I’m forever creating stories.  Finding words and phrases that capture that exact moment, what it could mean, where it could go, how it relates to my skin, to the person across the room.  I think of that as creativity, and now I wonder whether I have that all wrong.  Whether it’s just my ego behind yet another convincing mask.  Before I write anything, I ponder and daydream.  Suspend myself in a space where the past collides with the present, future on the fringe.  You have to want to know what the end will look like.  It’s everything that enlightenment isn’t.

Does that mean that I’m juxtaposing this adventure, by documenting it all?  Am I simultaneously getting closer, and tearing myself apart?

I guess it probably is.  Just like everything else in life appears to be a constant battle of tug of war, just to keep the semblance of balance.  I could spend months, years, the rest of my life trying to make sense of all of this, or I could just stop thinking about it completely and listen to what my body needs.

The past week has brought me closer to the “now” than any other experience in my life.  As much as I want to share the details, create those stories I’m so prone to do, right now, it will have to be enough just to say that’s how I feel.
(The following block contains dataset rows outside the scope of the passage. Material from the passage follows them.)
First-principles data

TPSS run on GaAlO3 (Cm) finished: calculated band gap Eg = 3.29 eV [experiment: GaAlO3 (alloy, R-3c): band gap 6.45 eV (film, XPS energy-loss onset)]
PBE run on VNiSi (F-43m), (110) facet, film 3.9 angstroms in thickness finished: electron work function = 4.38 eV
revPBE run on TiO2 (Fd-3m), Ge substituting for Ti, 1 in 8 (remark: doubtful: it includes the strain energy of another functional's geometry) finished: substitution energy E_sub = 4.42 eV
PBEsol run on Fe3Co2Al (P4/mmm) (remark: without LO-TO splitting) finished: highest phonon wavenumber at q = 0 (without LO–TO splitting) = 335 cm^-1
SevenNet-l3i5 (machine-learned potential) run on Ge7C (P-43m), N replacing C, 1 out of 4 finished: substitution energy E_sub = -0.88 eV
PW91 run on TiSiC2 (P3m1), (11-20) facet, film 9.7 angstroms in thickness finished: CBM depth below vacuum = 3.33 eV
PBE run on MnP-type nickel monosilicide, (001) facet, film 11.2 angstroms in thickness finished: average distance from each atom to its closest neighbor = 2.284 Å, vertical distance between the film's topmost and bottommost nuclei = 9.881 Å, minimum atomic pair distance r_min = 2.256 Å
HSE06@PBE run on alpha-tungsten(VI) oxide (P4/ncc) finished: calculated band gap Eg = 2.62 eV [experiment: WO3 (phase not stated): band gap 2.8 eV (indirect, approximate)]
rev-vdW-DF2 run on epsilon-iron monosilicide, (001) facet, film 11.2 angstroms in thickness (remark: doubtful: the average over energy may be far from the value at the Fermi level itself, and can even change the other way) finished: mean density of states in a window of roughly ±0.2 eV centred on EF = 1.159 states/eV per atom
r²SCAN run on PdAu3 (I4/mmm), (100) facet, film 6.1 angstroms in thickness finished: mean density of states in a window of roughly ±0.2 eV centred on EF = 0.331 states/eV per atom
LDA (VWN) run on NbTa3Si4 (Pmm2) finished: mean density of states in a window of roughly ±0.4 eV centred on EF = 0.423 states/eV per atom
PBEsol run on Y2Sc2InN5 (I4/mmm), C replacing N (next to 5 Sc and 1 Y), with 20% carbon (remark: doubtful) finished: net spin magnetic moment per cell = 0.418 Bohr magnetons, highest spin magnetic moment among all atomic sites = 0.206 Bohr magnetons
PBE run on TiVI6 (P-31m), neutral I vacancy, supercell size: 24 atoms finished: mean density of states in a window of roughly ±0.4 eV centred on EF = 0.671 states/eV per atom, spin polarization near the Fermi level = 50.64 %, net spin magnetic moment per cell = 7.988 Bohr magnetons, highest spin magnetic moment among all atomic sites = 2.434 Bohr magnetons
PBEsol run on CsCNS (Pnma), (100) facet, film 12.3 angstroms in thickness finished: ionisation energy = 5.57 eV
PBEsol run on NdYTa2O8 (P2) finished: calculated band gap Eg = 0.56 eV
rVV10 run on alpha-molybdenum trichloride (C2/m), Se replacing Cl (site 1 of 2), 1 out of 24 finished: net spin magnetic moment per cell = 1 Bohr magnetons, highest spin magnetic moment among all atomic sites = 1.287 Bohr magnetons
rVV10 run on MoSeTe (R3m), 2D form, layer number N = 1 (remark: doubtful: it includes the strain energy of another functional's geometry) finished: ΔEf = -0.22 eV atom⁻¹
MACE-MPA-0 (machine-learned potential) run on ordered GaTe0.125Se0.875 (P3m1), neutral Se vacancy (site 5 of 7), pure-element reservoirs, 48-atom supercell (remark: doubtful: it includes the strain energy of another functional's geometry) finished: defect formation energy = 2.55 eV
SevenNet-0 (machine-learned potential) run on ordered In0.5Al0.5Sb (I-42d), Sn replacing Sb, 1 out of 16 finished: substitution energy E_sub = 0.55 eV
PBE run on Co4Mn3WP4 (Pm) finished: calculated band gap Eg = 0.00 eV
PBE+D3(BJ) run on ordered Hf0.5Zr0.5STe0.5Se0.5 (Pm), Sb replacing S (site 4 of 4), 1 out of 8 finished: unit-cell parameter a = 6.432 Å, lattice parameter b = 3.716 Å, c-axis lattice parameter = 12.44 Å, mean distance between the dopant and its 3 nearest neighbours = 2.916 Å, atomic volume change ΔΩ/Ω0 = 0.118 %
PET-OMat-S (machine-learned potential) run on Mg2BeCd2Te5 (R3m), (11-20) surface, 4.5 Å film finished: surface energy γ = 0.17 J m⁻²
r²SCAN run on Pt3Ni5Si8 (Pm) finished: mean density of states in a window of roughly ±0.4 eV centred on EF = 0.287 states/eV per atom
PBEsol run on Nb2CN (R-3m), (11-20) surface, 9.4 Å film finished: average distance from each atom to its closest neighbor = 2.103 Å, vertical distance between the film's topmost and bottommost nuclei = 7.804 Å, minimum atomic pair distance r_min = 2.036 Å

Calculated properties

Within transition-state theory on optB88-vdW//r2SCAN+rVV10, the reaction Ru(tmm)(CO)3 → Ru(tmm)(CO)2* + CO* (Ru(tmm)(CO)3 = tricarbonyl(trimethylenemethane)ruthenium) at a full inhibitor layer of acetic acid (bound by AcOH → C2H3O2* + ½ H2; 7.4 per nm²), less one molecule per cell, on clean W(110) (A = 1.48 nm², P = 10 Pa) (remark: not checked against measurements; a lower path may exist; an unconfirmed saddle; the inhibitors move aside, over an unknown barrier; with estimated vibrations) is found to have an activation energy for reaction out of the adsorbed state from the Arrhenius equation at 250 °C of 2.08 eV, a log10 k_fwd (k_fwd in s⁻¹, adsorbed reactant) at 250 °C of -9.6, a log10(k_−1/s⁻¹) for the reverse step at 250 °C of -7.6 and a log10 of the reaction probability per surface collision at 250 °C of -24.3.

The reaction [C2H2N3]* + MoO2Cl2 → Cl* + [C2H2N3]MoO2Cl at a full inhibitor layer of 1,2,4-triazole (bound by triazole + OH* → C2H2N3* + H2O; 3.4 per nm²) on amorphous SiO2 with 4.1 OH per nm² (1.45 nm² cell, gas at 10 Pa) was studied in transition-state theory on optB88-vdW//r2SCAN+rVV10 (remark: not checked against measurements; from a constrained structure, not a true saddle; one patch of a glass that a learned potential made; the slab has a lower form; with estimated vibrations), where its activation energy for reaction out of the adsorbed state from the Arrhenius equation at 400 °C equals 1.74 eV, its log10 k_fwd (k_fwd in s⁻¹, adsorbed reactant) at 400 °C equals 0.2, its log10(k_−1/s⁻¹) for the reverse step at 400 °C equals 5.8 and its log10 of the reaction probability per surface collision at 400 °C equals -9.9.

Within transition-state theory on HSE06-D3(BJ)//r2SCAN+rVV10, the reaction [C2H5O]* + Mo(CO)6 → [C2H5O]Mo(CO)5* + CO at a full inhibitor layer of ethanol (bound by EtOH + OH* → C2H5O* + H2O; 5.4 per nm²), less one molecule per cell, on a-Al2O3 (7.2 OH/nm²) (A = 1.11 nm², P = 10 Pa) (remark: not checked against measurements; one patch of a glass that a learned potential made; the slab has a lower form; with estimated vibrations) is found to have an activation energy for reaction out of the adsorbed state from the Arrhenius equation at 250 °C of 1.94 eV, a log10 k_fwd (k_fwd in s⁻¹, adsorbed reactant) at 250 °C of -5.6, a log10(k_−1/s⁻¹) for the reverse step at 250 °C of 6.6 and a log10 of the reaction probability per surface collision at 250 °C of -16.2.

Within transition-state theory on rev-vdW-DF2//r2SCAN+rVV10, the reaction [C4H9O3P]H* + Hf(NMe2)4 → [C4H9O3P]Hf(NMe2)3* + HNMe2 (Hf(NMe2)4 = tetrakis(dimethylamido)hafnium) at a full inhibitor layer of butylphosphonic acid (bound by BuPO3H2 → PC4H10O3* + ½ H2; 5.4 per nm²), less one molecule per cell, on clean Cu(111) (A = 1.48 nm², P = 10 Pa) (remark: not checked against measurements; the reference layer relaxed to a lower form; with estimated vibrations) is found to have an activation energy for reaction out of the adsorbed state from the Arrhenius equation at 250 °C of 1.62 eV, a log10 k_fwd (k_fwd in s⁻¹, adsorbed reactant) at 250 °C of -5.7, a log10(k_−1/s⁻¹) for the reverse step at 250 °C of 12.9 and a log10 of the reaction probability per surface collision at 250 °C of -21.4.

Within transition-state theory on r2SCAN+rVV10, the reaction N-H* + MoO2Cl2 → N-MoO2Cl* + HCl at a full inhibitor layer of CF3C2H4SH (bound by CF3C2H4SH + NH2* → C3H4SF3* + NH3; 3.4 per nm²), less one molecule per cell, on amorphous Si3N4 with 4.3×10¹⁴ cm⁻² NH2 and 4.3×10¹⁴ cm⁻² NH (A = 1.16 nm², P = 10 Pa) (remark: not checked against measurements; a lower path may exist; its edge-sharing tetrahedra may be unusually reactive; one patch of a glass that a learned potential made; the reference layer relaxed to a lower form; the slab has a lower form; with estimated vibrations) is found to have an activation energy for reaction out of the adsorbed state from the Arrhenius equation at 400 °C of 1.04 eV, a log10 of the frequency factor for reaction of the adsorbed molecule in s⁻¹ at 400 °C of 13.2, a log10 k_fwd (k_fwd in s⁻¹, adsorbed reactant) at 400 °C of 5.4, a log10(k_−1/s⁻¹) for the reverse step at 400 °C of 11.4 and a log10 of the reaction probability per surface collision at 400 °C of -6.5.

Within transition-state theory on r2SCAN+rVV10, the reaction MoCp2H2 → C10H11Mo* + H* (by C-H scission; MoCp2H2 = bis(cyclopentadienyl)dihydridomolybdenum) at a full inhibitor layer of butanethiol (bound by BuSH → C4H9S* + ½ H2; 5.9 per nm²), less one molecule per cell, on bare Mo(110) (1.54 nm² cell, gas at 10 Pa) (remark: not checked against measurements; from a constrained structure, not a true saddle; the inhibitors move aside, over an unknown barrier; the top may be a constrained point on the way into the layer; with estimated vibrations) is found to have an activation energy for reaction out of the adsorbed state from the Arrhenius equation at 250 °C of 1.14 eV, a log10 of the frequency factor for reaction of the adsorbed molecule in s⁻¹ at 250 °C of 12.1, a log10 k_fwd (k_fwd in s⁻¹, adsorbed reactant) at 250 °C of 1.1, a log10(k_−1/s⁻¹) for the reverse step at 250 °C of 6.6 and a log10 of the reaction probability per surface collision at 250 °C of -12.3.

Within transition-state theory on rev-vdW-DF2//r2SCAN+rVV10, the reaction HfCp2Cl2 → Hf(C5H5)2Cl* + Cl* (HfCp2Cl2 = dichlorobis(cyclopentadienyl)hafnium) at a full inhibitor layer of (dimethylamino)trimethylsilane (bound by SiMe3(NMe2) → SiC5H14N* + ½ H2; 1.9 per nm²), less one molecule per cell, on clean Ru(0001) (A = 1.57 nm², P = 10 Pa) (remark: not checked against measurements; from a constrained structure, not a true saddle; with estimated vibrations) is found to have an activation energy for reaction out of the adsorbed state from the Arrhenius equation at 250 °C of 0.55 eV, a log10 k_fwd (k_fwd in s⁻¹, adsorbed reactant) at 250 °C of 7.8, a log10(k_−1/s⁻¹) for the reverse step at 250 °C of 7.7 and a log10 of the gross forward rate per site in s⁻¹ at 250 °C, not corrected for the reverse reaction of 4.1.

Within transition-state theory on rev-vdW-DF2//r2SCAN+rVV10, the reaction O-H* + Ti(NMe2)4 → O-Ti(NMe2)3* + HNMe2 (Ti(NMe2)4 = tetrakis(dimethylamido)titanium) at a full inhibitor layer of bis(dimethylamino)dimethylsilane (bound by SiMe2(NMe2)2 + H* → SiC4H12N* + C2H7N; 2.0 per nm²) on a-TiO2 (4.1 OH/nm²) (A = 1.46 nm², P = 10 Pa) (remark: not checked against measurements; one patch of a glass that a learned potential made; with estimated vibrations) is found to have an activation energy for reaction out of the adsorbed state from the Arrhenius equation at 250 °C of 0.61 eV, a log10 k_fwd (k_fwd in s⁻¹, adsorbed reactant) at 250 °C of 3.0, a log10(k_−1/s⁻¹) for the reverse step at 250 °C of 11.3 and a log10 of the reaction probability per surface collision at 250 °C of -9.5.

The reaction [C2H6N]* + MoO2Cl2 → Cl* + [C2H6N]MoO2Cl at a full inhibitor layer of (dimethylamino)trimethylsilane (bound by SiMe3(NMe2) → SiC3H9* + C2H6N*; 0.8 per nm²) on bare amorphous HfO2 (1.19 nm² cell, gas at 10 Pa) was studied in transition-state theory on HSE06-D3(BJ)//r2SCAN+rVV10 (remark: not checked against measurements; from a constrained structure, not a true saddle; one patch of a glass that a learned potential made; with estimated vibrations), where its activation energy for reaction out of the adsorbed state from the Arrhenius equation at 400 °C equals 1.36 eV, its log10 k_fwd (k_fwd in s⁻¹, adsorbed reactant) at 400 °C equals 3.0 and its log10 of the reaction probability per surface collision at 400 °C equals -1.8.

Within transition-state theory on HSE06-D3(BJ)//r2SCAN+rVV10, the reaction Mo(CO)6 → Mo(CO)5* + CO on Cl-terminated Si(100)-(2×1), one Cl per surface dimer atom (A = 1.18 nm², P = 10 Pa) (remark: r2SCAN+rVV10 missed its lab check on sticking probabilities) is found to have an activation energy for reaction out of the adsorbed state from the Arrhenius equation at 250 °C of 1.49 eV, a log10 k_fwd (k_fwd in s⁻¹, adsorbed reactant) at 250 °C of -0.8, a log10(k_−1/s⁻¹) for the reverse step at 250 °C of 7.4 and a log10 of the reaction probability per surface collision at 250 °C of -14.6.

Within transition-state theory on rev-vdW-DF2//r2SCAN+rVV10, the reaction [C2H5O]* + HfCl4 → Cl* + [C2H5O]HfCl3 at a full inhibitor layer of ethanol (bound by EtOH → C2H5O* + ½ H2; 5.4 per nm²), less one molecule per cell, on bare Co(0001) (1.47 nm² cell, gas at 10 Pa) (remark: not checked against measurements; from a constrained structure, not a true saddle; the reference layer relaxed to a lower form; the top may be a constrained point on the way into the layer; with estimated vibrations) is found to have an activation energy for reaction out of the adsorbed state from the Arrhenius equation at 250 °C of 0.44 eV, a log10 k_fwd (k_fwd in s⁻¹, adsorbed reactant) at 250 °C of 9.4 and a log10 of the reaction probability per surface collision at 250 °C of -5.3.

Within transition-state theory on optB88-vdW//r2SCAN+rVV10, the reaction [C6H6N]* + MoCl5 → Cl* + [C6H6N]MoCl4* at a full inhibitor layer of aniline (bound by aniline + OH* → C6H6N* + H2O; 3.9 per nm²) on a-Ta2O5 (4.7 OH/nm²) (A = 1.27 nm², P = 10 Pa) (remark: not checked against measurements; from a constrained structure, not a true saddle; its electronic state is in doubt; one patch of a glass that a learned potential made; the adsorbed precursor is ionized, so this holds only at about one per cell; the slab has a lower form; the top may be a constrained point on the way into the layer; with estimated vibrations) is found to have an activation energy for reaction out of the adsorbed state from the Arrhenius equation at 400 °C of 0.71 eV, a log10 k_fwd (k_fwd in s⁻¹, adsorbed reactant) at 400 °C of 7.4 and a log10 of the gross forward rate per site in s⁻¹ at 400 °C, not corrected for the reverse reaction of 1.2.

For every thought, there’s a pause.  For all the wonderful energy I’ve drawn from this group on the course, there’s time (this afternoon) that I need to withdraw.  Clothes are hanging up to dry on a clothes horse in the corner of my room, a ginger cat is incessantly chatting mid-stretch outside my door.  The fan is seamlessly swaying from side to side, a band of sunlight burning a hole in the sheets on my bed.  The past and future that have been parked to one side need to come out for a bit.  In shedding light on that dense shadow it breaks apart.  It doesn’t need to be such hard work.

I’m starting to see that now.  That those things you hate about yourself, the incidents that have left their scars, aren’t so terribly important afterall.  None of that is you.  Other people and their actions, paranoia, misunderstandings, embarrassments, moral questions, hate, love, all those vivid emotions…what are they, unless they are right here, right now, in this exact moment?

It doesn’t need to be so hard.

If Bali was about letting go, then Thailand is about embracing life, and existing in the now… I could summon my voice, and let it chatter away about the people I’ve met, the colour of the sea, take you on a journey from the moment the gecko sits on my shoulder and wakes me up, to the trek across the rocks, up to the shala, through my yoga class, the teaching methods of Matthew Sweeney, the poses I’m learning, the meditations I fidget through, the conversations over Pad Thai, coconut shakes melting on the table tops.  I could tell you about jump-throughs, and the moon sequence, the drama over my intestines, and lack of movement therein.  I could share the bombastic laughter that had me rolling off the mat, the harmonising of many cultures by candlelight.  I could moan about the mosquito bites and sea lice, exaggerate the elf-like creatures that have caught my eye.  I could describe what it felt like in that moment on the first day, when I sat cross-legged and knew without a doubt that this experience was going to be one of the best times of my life.  I want to share, I really do, but when I close my eyes, all I see is a blank space.

I hope you don’t mind that I take this time, well all the time I need, to pause for a bit.  I will want to write again soon – it’s in my nature.  I need to  –  to observe, to feel and to walk on by.  But right now, I’m going to sink a little deeper into this space, listen to the passage of my breath and enjoy this sensation of warmth right here, right now, in my centre.